Another year has passed since my Zaidy left this world. The older I get and the more interaction I have with my grandchildren, I realize how much more so I miss my dear grandfather, Zaidy Shalom. His great Torah knowledge indeed keeps striving in all his descendants, especially through the ones named after him. Lucky I’m one of the fortune ones who have a child named for him as well. I can whole hardily say, “Zaidy, my son is just like you. He loves Torah so much. You’ll never see him without a sefer in his hands, and in his heart.”
Life’s challenges never stop and the road down our path is thank goodness long but rewarding. My children have all grown up by now and are parents themselves. I look at my grandchildren so often and think of you dear Zaidy. Although when I was young we lived far away in Israel and saw you only in the summer, those memories are the most precious ones to me, more than any other. Later on when we moved back to New York and I saw you every Shabbat weekend, your love always gave me strength to never give up in what I believed in, and those memories are etched in my heart and soul forever.
You taught me so much about love and respect. About the glory and pride of being Jewish. You taught me to never give up, even if I feel that I’m standing alone, since I’m never really alone, Hashem is always there by my side helping me do the right things always. I remember the Shabbat walks on the boardwalk and your worried face when I ran forward to climb on the rocks as the water came down on the seaweed stones. The purple grapes I ate on Shabbat night when I came over to say hello. The beautiful stories of the sages I waited so eagerly to hear.

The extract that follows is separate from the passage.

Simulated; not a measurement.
{"formula": "La12Co6Al", "space_group": "Im-3", "property": "Bader charges", "method": {"name": "r²SCAN, with Bader's analysis of the density", "program": "our DFT code", "known_error": "In our tests on over 100 crystals, our DFT code's and VASP's mean charges of an element differed by 0.01 e in the median, and by about 0.3 e at most, in perchlorates, where our DFT code's match a calculation with all the electrons."}, "notes": ["A Bader charge is not an oxidation state: in a salt it's usually smaller, and in an alloy it also counts how the atoms share the space.", "Our own script averages the atoms' charges, and gives any maximum of the density on a bond between two like atoms of a non-metal or metalloid to those atoms.", "Electrons between the atoms, as in an electride, count as an atom's unless the density has a maximum there.", "The remaining notes are on the crystal's structure and ground state.", "r²SCAN puts the magnetic metals Cr, Fe and Co too low in energy beside many of their compounds, so one that has been made can seem unstable, most of all where that element is among its competing phases.", "r²SCAN can give a metal moments that are too large, or that the real one lacks, and can choose the wrong order."], "caution": "The crystal's structure or ground state is in some doubt; see the notes after the results.", "structure": {"cell": {"a": 10.159}, "sites": [["La", "24g", 0, 0.1904, 0.3084], ["Co", "12e", 0.1113, 0, 0.5], ["Al", "2a", 0, 0, 0]], "relaxed_in": "r²SCAN", "starting_structure": "a calculated one from the Alexandria database"}, "values": {"mean_charges_e": {"La": 0.85, "Co": -1.31, "Al": -1.71}, "mean_basin_volumes_Å3": {"La": 28.3, "Co": 22.4, "Al": 43.4}, "electrons_outside_the_atoms_per_formula_unit": 0.6}, "ground_state": {"method": "r²SCAN", "program": "our DFT code", "energy_above_hull_meV_per_atom": 71, "magnetic_order": "ferrimagnetic", "kind_of_order_is_decided_in_this_method": false}, "notes_on_the_results": {"notes": ["The density has maxima away from the nuclei, whose 0.60 electrons per formula unit belong to no atom.", "The remaining notes are on the crystal's structure and ground state.", "The magnetic order is undecided, since the lowest states are too close to rank with confidence.", "A non-collinear magnetic order, of which none was calculated, is likely to be lower."]}, "run_times": {"this_property": ["Our DFT code, r²SCAN single point with Bader charges (19 atoms, 6×6×6 k-mesh, spin-polarised): 2.4 min on 16 vCPUs (AMD EPYC)."]}}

Times have changed and everything and everyone are so independent. It’s almost like no one needs anyone anymore. Everyone is so smart and knows better than the next. I try very hard to give over to my children that there is no replacement for a grandparent and that the connection with them is so important, and so everlasting. The molding of their child’s life and the connections they will have with their grandparents are so critical and vital. After all we are all descendants of Avraham, Yitzchak, and Yaakov. That heritage is brought down to us in every generation through our grandparents and theirs before them. The older I get the more I wish I had spent more time with you. Asking questions, listening to stories, and just learning Torah from you. All the smart things you had to share with me are with me everyday of my life.
Dear Zaidy I miss you, I miss the little tickles you used to give me with your mustache, I miss singing with you at the Shabbat table. I miss the quarters you used to give us for the arcades in the summer when we used to go to the mountains. I miss coming to see you in your big office and receiving a big hug as I entered. You were always a safe haven for me. You used to call me “My little sunshine.” I knew that anything in the world I would ever need I could always come to you. Every child needs a safe place like that to grow healthy. Thank you for being mine.
Till today whenever I’m worried or upset I look up to the heavens and find myself talking to you and still asking for your help. What a gift I have to be part of your family. Keep on looking out for me and all of my family, and may we reach the times in the full redemption that we may meet once more. Rest in peace my dear grandfather and know that I love you and always will.